We refuse to allow Zechariah’s case to become another file collecting dust. We will monitor the investigation and push for accountability

—  Kaylynn Palm, Action Society Western Cape head

Palm said Action Society would ensure Zechariah’s case is not forgotten.

“We refuse to allow Zechariah’s case to become another file collecting dust. We will monitor the investigation and push for accountability.”

The organisation has called on SAPS to prioritise the investigation into Zechariah’s murder and intensify operations in gang-affected areas, vowing to continue supporting affected families and pressuring government structures “that have failed to protect the province’s most vulnerable residents”.

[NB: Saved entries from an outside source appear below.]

Computed values

isolated neutral H–V diatomic system, most stable electronic state found, E = 0 for the dissociated atoms by scalar-relativistic PBE0 (remark: not checked against measurements) -> E_int at R = 0.25 Å 380.2 eV, E_int at R = 0.3 Å 258.4 eV, E_int at R = 0.35 Å 179.3 eV, E_int at R = 0.4 Å 126.6 eV, E_int at R = 0.45 Å 90.97 eV, E_int at R = 0.5 Å 66.52 eV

Calculated properties

MgRh$_{2}$Ir in Imm2 by r2SCAN -> net moment 0.00 μB per atom
Y3Fe2Si3 in Cmcm by r2SCAN -> volume 18.9 Å³ per atom
HfN in P6$_{3}$/mmc by r2SCAN -> bulk modulus 274 GPa [experiment: HfN (rock salt, Fm-3m): bulk modulus = 306 GPa (from single-crystal elastic constants)]
MnPt11Ge24 in P2/m by PBEsol -> shear modulus 57 GPa, Young's modulus 149 GPa
KNaGa$_{2}$O$_{4}$ in I$\bar{4}$ by r2SCAN -> energy of formation -2.02 eV per atom
Ga2Si2O7 in C2/c by G0W0 from r2SCAN -> calculated band gap by G0W0 7.37 eV
Nb$_{4}$GaGeC$_{2}$ (10$\bar{1}$1) in P$\bar{6}$m2 by r2SCAN -> surface energy 2.20 J/m²
Bi$_{16}$Sc$_{15}$AsO$_{48}$ in R3 by r2SCANh -> net moment 0.00 μB per atom
MoRu$_{3}$ in P6$_{3}$/mmc, dilute-limit Fe incorporation by r2SCAN -> heat of solution of Fe 0.33 eV, heat of solution of Fe at saturation 0.33 eV, change of volume by one atom of Fe -1.0 Å³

The attacks unfolded during the national 16 Days of Activism for No Violence Against Women and Children, a period intended to highlight and combat violence against vulnerable groups.

GOOD party councillor Jonathan Cupido also condemned the killings, urging law enforcement and prosecuting authorities to take decisive action, calling for:

  • swift arrests of all perpetrators;
  • secured convictions to ensure offenders are removed from communities; and
  • increased visible policing in gang and violence hotspots.

Cupido said policing alone cannot solve the crisis. “Violent crime does not arise in a vacuum. It is driven by deepening poverty, chronic unemployment and the systematic neglect of vulnerable communities, especially in working-class coloured neighbourhoods,” he said.

You cannot police poverty out of existence. You cannot arrest inequality. All that results in is the criminalisation of our youth and the destruction of their prospects

—  Jonathan Cupido, GOOD party councillor

Access to meaningful job opportunities for semi-skilled and unskilled parents is shrinking rapidly, he said. “Families are increasingly forced into dependence on social grants, while young people are left with no viable future. This desperation feeds gangsterism, drug abuse, school dropout rates and cycles of violence.”

The consequences of political neglect are playing out in real time, said Cupido. “We are witnessing boys being absorbed into criminal networks and drug culture, while young girls are exposed to abuse, addiction and early pregnancies. These are not moral failures; they are the predictable outcomes of political neglect.”

He warned that a policing-heavy approach by the Western Cape government while social development and education budgets shrink is misguided and harmful. “You cannot police poverty out of existence. You cannot arrest inequality. All that results in is the criminalisation of our youth and the destruction of their prospects.”

Cupido said an alarming trend is emerging in schools: “Primary school teachers are increasingly seeking protection orders against learners, resulting in children being barred from their schools. This reflects the collapse of psychosocial support structures and the erosion of social services that should be protecting educators and children.”